The implementation above basically follows that description, but it also takes the following points into account:

• If at any point we reach an impossible state — e.g. a joltage target becomes negative, or there’s no way to reach the half-target — whatever button presses we’re looking at won’t help us reach the joltage targets, and we should skip them.
• Because it may be the case that some joltage targets are impossible to reach, we should return some default value in those cases. I used None because it’s the obvious way to signify “no result”.⁶
• Plenty of recursive calls will be repeated, especially at the deepest levels of recursion. Decorating our recursive function with functools.cache will improve the runtime.

The hard part is over, and we can now add the result for each machine in a total like in Part 1.

...

class Solution(StrSplitSolution):
    def solve(self) -> tuple[int, int]:
        num_indicator_presses, num_joltage_presses = 0, 0
        for line in self.input:
            indicators, buttons, joltages = parse_machine(line)
            patterns = valid_patterns(buttons)

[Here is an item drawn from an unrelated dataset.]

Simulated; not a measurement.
{"formula": "C20H13Cl2N3", "space_group": "P-1", "property": "electric field gradients and quadrupole couplings", "method": {"name": "r²SCAN+rVV10", "program": "dft", "known_error": "In our tests on 74 crystals, 83 quadrupole couplings of various elements lay typically 10% from the measured ones, and within 25% four times in five, though small ones can be far off."}, "notes": ["The gradients are for atoms at rest. Vzz is the tensor's principal value of largest size. A coupling is the size of eQVzz/h, for the isotope's tabulated quadrupole moment Q (Stone, IAEA, INDC(NDS)-0833, 2021). A site's number counts its element's sites in the structure's order.", "Our tests had no ²H, and no ¹⁴N in a molecule. Where water or a CH₃, NH₃ or NH₄ group turns, a measured coupling is an average, and can be far smaller.", "The remaining notes are on the crystal's structure and ground state.", "In a crystal of molecules, the gap in r²SCAN+rVV10 was typically 35 to 45% narrower than by G₀W₀ in our tests."], "caution": "Some of these results are doubtful; see the notes after them.", "values": {"sites": {"C1": {"Vzz_1e21_V_per_m2": 2.97, "asymmetry": 0.06}, "C2": {"Vzz_1e21_V_per_m2": 3.19, "asymmetry": 0.12}, "C3": {"Vzz_1e21_V_per_m2": -3.61, "asymmetry": 0.72}, "C4": {"Vzz_1e21_V_per_m2": 2.47, "asymmetry": 0.23}, "C5": {"Vzz_1e21_V_per_m2": -3.67, "asymmetry": 0.59}, "C6": {"Vzz_1e21_V_per_m2": 2.62, "asymmetry": 0.27}, "C7": {"Vzz_1e21_V_per_m2": 2.56, "asymmetry": 0.26}, "C8": {"Vzz_1e21_V_per_m2": 2.6, "asymmetry": 0.26}, "C9": {"Vzz_1e21_V_per_m2": 1.92, "asymmetry": 0.86}, "C10": {"Vzz_1e21_V_per_m2": 2.27, "asymmetry": 0.58}, "C11": {"Vzz_1e21_V_per_m2": 2.9, "asymmetry": 0.09}, "C12": {"Vzz_1e21_V_per_m2": 2.82, "asymmetry": 0.19}, "C13": {"Vzz_1e21_V_per_m2": 2.97, "asymmetry": 0.05}, "C14": {"Vzz_1e21_V_per_m2": 2.91, "asymmetry": 0.15}, "C15": {"Vzz_1e21_V_per_m2": 3.1, "asymmetry": 0.06}, "C16": {"Vzz_1e21_V_per_m2": 2.85, "asymmetry": 0.2}, "C17": {"Vzz_1e21_V_per_m2": -1.7, "asymmetry": 0.7}, "C18": {"Vzz_1e21_V_per_m2": -2.08, "asymmetry": 0.03}, "C19": {"Vzz_1e21_V_per_m2": -2.91, "asymmetry": 0.48}, "C20": {"Vzz_1e21_V_per_m2": 3.12, "asymmetry": 0.05}, "H1": {"Vzz_1e21_V_per_m2": 2.85, "asymmetry": 0.05, "isotope": "2H", "quadrupole_coupling_size_MHz": 0.197, "highest_NQR_line_MHz": 0.15}, "H2": {"Vzz_1e21_V_per_m2": 2.83, "asymmetry": 0.05, "isotope": "2H", "quadrupole_coupling_size_MHz": 0.196, "highest_NQR_line_MHz": 0.149}, "H3": {"Vzz_1e21_V_per_m2": 2.88, "asymmetry": 0.08, "isotope": "2H", "quadrupole_coupling_size_MHz": 0.199, "highest_NQR_line_MHz": 0.153}, "H4": {"Vzz_1e21_V_per_m2": 2.85, "asymmetry": 0.06, "isotope": "2H", "quadrupole_coupling_size_MHz": 0.197, "highest_NQR_line_MHz": 0.151}, "H5": {"Vzz_1e21_V_per_m2": 2.89, "asymmetry": 0.06, "isotope": "2H", "quadrupole_coupling_size_MHz": 0.2, "highest_NQR_line_MHz": 0.153}, "H6": {"Vzz_1e21_V_per_m2": 2.87, "asymmetry": 0.05, "isotope": "2H", "quadrupole_coupling_size_MHz": 0.198, "highest_NQR_line_MHz": 0.151}, "H7": {"Vzz_1e21_V_per_m2": 2.79, "asymmetry": 0.07, "isotope": "2H", "quadrupole_coupling_size_MHz": 0.193, "highest_NQR_line_MHz": 0.148}, "H8": {"Vzz_1e21_V_per_m2": 2.84, "asymmetry": 0.06, "isotope": "2H", "quadrupole_coupling_size_MHz": 0.196, "highest_NQR_line_MHz": 0.15}, "H9": {"Vzz_1e21_V_per_m2": 2.89, "asymmetry": 0.06, "isotope": "2H", "quadrupole_coupling_size_MHz": 0.199, "highest_NQR_line_MHz": 0.153}, "H10": {"Vzz_1e21_V_per_m2": 2.87, "asymmetry": 0.06, "isotope": "2H", "quadrupole_coupling_size_MHz": 0.198, "highest_NQR_line_MHz": 0.152}, "H11": {"Vzz_1e21_V_per_m2": 2.87, "asymmetry": 0.08, "isotope": "2H", "quadrupole_coupling_size_MHz": 0.199, "highest_NQR_line_MHz": 0.153}, "H12": {"Vzz_1e21_V_per_m2": 2.89, "asymmetry": 0.05, "isotope": "2H", "quadrupole_coupling_size_MHz": 0.2, "highest_NQR_line_MHz": 0.152}, "H13": {"Vzz_1e21_V_per_m2": 2.89, "asymmetry": 0.06, "isotope": "2H", "quadrupole_coupling_size_MHz": 0.2, "highest_NQR_line_MHz": 0.153}, "N1": {"Vzz_1e21_V_per_m2": -8.67, "asymmetry": 0.89, "isotope": "14N", "quadrupole_coupling_size_MHz": 4.28, "highest_NQR_line_MHz": 4.16}, "N2": {"Vzz_1e21_V_per_m2": -7.73, "asymmetry": 0.13, "isotope": "14N", "quadrupole_coupling_size_MHz": 3.82, "highest_NQR_line_MHz": 2.99}, "N3": {"Vzz_1e21_V_per_m2": -6.93, "asymmetry": 0.43, "isotope": "14N", "quadrupole_coupling_size_MHz": 3.43, "highest_NQR_line_MHz": 2.94}, "Cl1": {"Vzz_1e21_V_per_m2": 34.5, "asymmetry": 0.14, "Vzz_axis": "towards a neighbouring C", "isotope": "35Cl", "quadrupole_coupling_size_MHz": 68.1, "highest_NQR_line_MHz": 34.2}, "Cl2": {"Vzz_1e21_V_per_m2": 34.9, "asymmetry": 0.13, "Vzz_axis": "towards a neighbouring C", "isotope": "35Cl", "quadrupole_coupling_size_MHz": 69.0, "highest_NQR_line_MHz": 34.6}}}, "structure": {"cell": {"a": 5.716, "b": 11.703, "c": 12.437, "alpha": 107.68, "beta": 91.06, "gamma": 91.51}, "sites": [["C", "2i", 0.0053, 0.283, 0.0358], ["C", "2i", 0.022, 0.1663, 0.7124], ["C", "2i", 0.0598, 0.1422, 0.1381], ["C", "2i", 0.0803, 0.2148, 0.5086], ["C", "2i", 0.1155, 0.8497, 0.4747], ["C", "2i", 0.1436, 0.2393, 0.106], ["C", "2i", 0.1472, 0.8741, 0.3732], ["C", "2i", 0.1613, 0.9101, 0.8959], ["C", "2i", 0.2198, 0.2325, 0.6981], ["C", "2i", 0.2154, 0.7698, 0.0022], ["C", "2i", 0.2469, 0.2558, 0.5951], ["C", "2i", 0.2682, 0.5295, 0.3113], ["C", "2i", 0.2975, 0.8652, 0.9663], ["C", "2i", 0.2801, 0.4464, 0.3705], ["C", "2i", 0.3431, 0.6142, 0.7075], ["C", "2i", 0.352, 0.5307, 0.7665], ["C", "2i", 0.3532, 0.7298, 0.083], ["C", "2i", 0.4005, 0.2684, 0.7876], ["C", "2i", 0.4545, 0.5409, 0.2445], ["C", "2i", 0.4745, 0.3753, 0.3617], ["H", "2i", 0.0029, 0.1454, 0.7908], ["H", "2i", 0.0703, 0.3574, 0.0086], ["H", "2i", 0.1044, 0.2294, 0.4276], ["H", "2i", 0.1206, 0.5873, 0.3183], ["H", "2i", 0.1379, 0.4381, 0.4245], ["H", "2i", 0.1949, 0.672, 0.717], ["H", "2i", 0.224, 0.9851, 0.8691], ["H", "2i", 0.2113, 0.5205, 0.8204], ["H", "2i", 0.3002, 0.9255, 0.3623], ["H", "2i", 0.3163, 0.2782, 0.1339], ["H", "2i", 0.4021, 0.3036, 0.5809], ["H", "2i", 0.4693, 0.9048, 0.9954], ["H", "2i", 0.5158, 0.69, 0.5928], ["N", "2i", 0.2947, 0.6309, 0.1096], ["N", "2i", 0.46, 0.2063, 0.8565], ["N", "2i", 0.4539, 0.6329, 0.1918], ["Cl", "2i", 0.2406, 0.0824, 0.2197], ["Cl", "2i", 0.3193, 0.9028, 0.585]], "relaxed_in": "r²SCAN+rVV10", "starting_structure": "a measured one from the Crystallography Open Database"}, "ground_state": {"method": "r²SCAN+rVV10", "program": "dft", "energy_above_hull_meV_per_atom": 290, "magnetic_order": "none"}, "notes_on_the_results": {"notes": ["By Löwdin's projections, Cl1's p orbital along the axis of Vzz holds 1.28 electrons, and the two across it 1.93 each on average; Cl2's p orbital along the axis of Vzz holds 1.28 electrons, and the two across it 1.93 each on average. These counts move charge from anions to cations, so they compare only between sites with like neighbours, and to about 0.03 electron. In our tests such counts followed large changes of a gradient, but not always those of about 10%.", "Where the asymmetry is near 1, Vzz's sign and axis say little.", "The remaining notes are on the crystal's structure and ground state.", "Its volume ends 7% smaller than in the measured structure from which it began. The calculation leaves out thermal and zero-point expansion."]}, "run_times": {"this_property": ["r²SCAN+rVV10 single point with electric field gradients (76 atoms, 60 k-points): 42 s on 16 vCPUs (Intel Xeon).", "r²SCAN+rVV10 single point (76 atoms, 60 k-points): 37 s on 16 vCPUs (AMD EPYC).", "Together these used 21 vCPU-minutes."]}}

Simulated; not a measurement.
{"formula": "TaZn2", "space_group": "P6_3/mmc", "property": "relaxed structure and formation energy", "method": {"name": "r²SCAN", "program": "dft", "known_error": "On alloys and other crystals with few anions or none in our tests, it missed measured formation enthalpies by 0.05 eV per atom and volumes by 1.5% on average. Its competing phases and elements may have used one too. Put on one zero, their energies agreed within 0.13 meV per atom in nine of ten, but about one magnetic run in fifty ended in another state."}, "notes": ["A learned potential took the relaxation's first steps, and DFT finished it. No distortion of lower symmetry was looked for, except any that an order of spins or orbitals brings, so the crystal may be unstable against one.", "The values with spin–orbit coupling rest on a further run, with no atom moved. All the others leave it out.", "The hull is built from a list of measured and predicted phases of these elements, in the same method. Most of those were relaxed by a learned potential and then loosely by DFT, which in a few left the potential's cell as it was.", "In our tests the cohesive energies of 22 transition metals missed by 0.4 eV per atom on average, and a compound carries its elements' errors in proportion.", "The states at the Fermi level are averaged over about 0.1 eV.", "A label such as Ta1 counts that element's sites, in the structure's order.", "The formation energy is relative to bcc Ta and hcp Zn.", "The relaxed crystal is itself among the listed phases, one from the Materials Project."], "structure": {"cell": {"a": 4.994, "c": 16.161}, "sites": [["Ta", "4e", 0, 0, 0.0913], ["Ta", "4f", "1/3", "2/3", 0.1565], ["Zn", "4f", "1/3", "2/3", 0.6268], ["Zn", "6g", 0.5, 0, 0], ["Zn", "6h", 0.8392, 0.6784, 0.25]], "relaxed_in": "r²SCAN", "before_relaxation": {"source": "a calculated one from the Materials Project", "space_group": "P6_3/mmc", "cell": {"a": 5, "c": 16.189}, "sites": [["Ta", "4e", 0, 0, 0.0913], ["Ta", "4f", "1/3", "2/3", 0.1564], ["Zn", "4f", "1/3", "2/3", 0.6267], ["Zn", "6g", 0.5, 0, 0], ["Zn", "6h", 0.8392, 0.6784, 0.25]]}}, "values": {"formation_energy_eV_per_atom": -0.159, "energy_above_hull_meV_per_atom": 0, "cohesive_energy_eV_per_atom": 3.79, "band_gap_eV": 0.0, "states_at_fermi_level_per_eV_per_atom": 0.3, "unenhanced_sommerfeld_coefficient_mJ_per_K2_per_mol_of_atoms": 0.7, "density_g_per_cm3": 11.86, "volume_Å3_per_atom": 14.54, "magnetic_order": "none", "formation_energy_with_spin_orbit_eV_per_atom": -0.16, "band_gap_with_spin_orbit_eV": 0.0, "states_at_fermi_level_with_spin_orbit_per_eV_per_atom": 0.3, "dimensions_of_bonding": 3, "is_polar": false, "nearest_neighbours_Å": {"Zn–Zn": 2.41, "Ta–Zn": 2.9}, "neighbours": {"Ta1": "12 Zn (6 at 2.90, 3 at 2.92 and 3 at 2.94 Å) and 4 Ta (1 at 2.95 and 3 at 3.07 Å)", "Ta2": "12 Zn (3 at 2.91 and 9 at 2.92 Å) and 4 Ta (1 at 3.02 and 3 at 3.07 Å)", "Zn1": "6 Zn (3 at 2.49 and 3 at 2.51 Å) and 6 Ta (3 at 2.92 and 3 at 2.94 Å) [icosahedron]", "Zn2": "6 Zn (4 at 2.50 and 2 at 2.51 Å) and 6 Ta (4 at 2.90 and 2 at 2.91 Å) [icosahedron]", "Zn3": "6 Zn (2 at 2.41, 2 at 2.49 and 2 at 2.58 Å) and 6 Ta at 2.92 Å [icosahedron]"}, "lowest_mixture_of_other_formulas": [{"formula": "TaZn3", "space_group": "Pm-3m", "share_of_atoms": 0.606, "formation_energy_eV_per_atom": -0.106, "structure_is_from": "the Materials Project"}, {"formula": "Ta6Zn7", "space_group": "R-3m", "share_of_atoms": 0.394, "formation_energy_eV_per_atom": -0.154, "structure_is_from": "the Materials Project"}], "energy_above_that_mixture_meV_per_atom": -34}, "notes_on_the_results": {"notes": ["Another structure of this formula, one built by analogy in space group Fd-3m, lies 1 meV per atom above the crystal, which counts as a tie, and has nearly the same volume.", "No lower state came from starting with parallel spins."]}, "run_times": {"relaxation_and_ground_state": ["r²SCAN single point, 2 runs (24 atoms): 15 s (147 k-points, light settings) and 29 s (50 k-points, spin-polarised) on 4 vCPUs (AMD EPYC).", "r²SCAN single point, 3 runs (24 atoms): from 9 s (147 k-points, spin-polarised, light settings) to 14 s (300 k-points) on 16 vCPUs (AMD EPYC), summing to 34 s.", "r²SCAN relaxation (24 atoms, 192 k-points, 5 steps): 18 s on 16 vCPUs (AMD EPYC).", "r²SCAN single point with band energies (24 atoms, 192 k-points, bands at 78 k-points): 19 s on 16 vCPUs (AMD EPYC).", "r²SCAN single point with density of states (24 atoms, 72 k-points, 576-point k-mesh for the density of states): 15 s on 16 vCPUs (AMD EPYC).", "r²SCAN+SOC single point with density of states (24 atoms, 72 k-points, 576-point k-mesh for the density of states): 59 s on 16 vCPUs (AMD EPYC).", "Together these used 42 vCPU-minutes."]}}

            indicator_result = configure_indicators(indicators, patterns)
            assert indicator_result is not None
            num_indicator_presses += indicator_result

            joltage_result = configure_joltages(joltages, patterns)
            assert joltage_result is not None
            num_joltage_presses += joltage_result
        return num_indicator_presses, num_joltage_presses

I have to admit, I was a bit bummed at first that the solution seemed to require using/writing an equation solver (even if my attempt at writing one was less painful than I imagined). But I’m glad I found someone that talked about this recursive approach, because it’s a much more elegant way to think of the puzzle. I’ll leave you with a quote from u/tenthmascot’s original post:

…finding this solution genuinely redeemed the problem in my eyes: it went from “why does this problem exist?” to “wow.” I hope it can do the same for you too.

— u/tenthmascot

It sure did.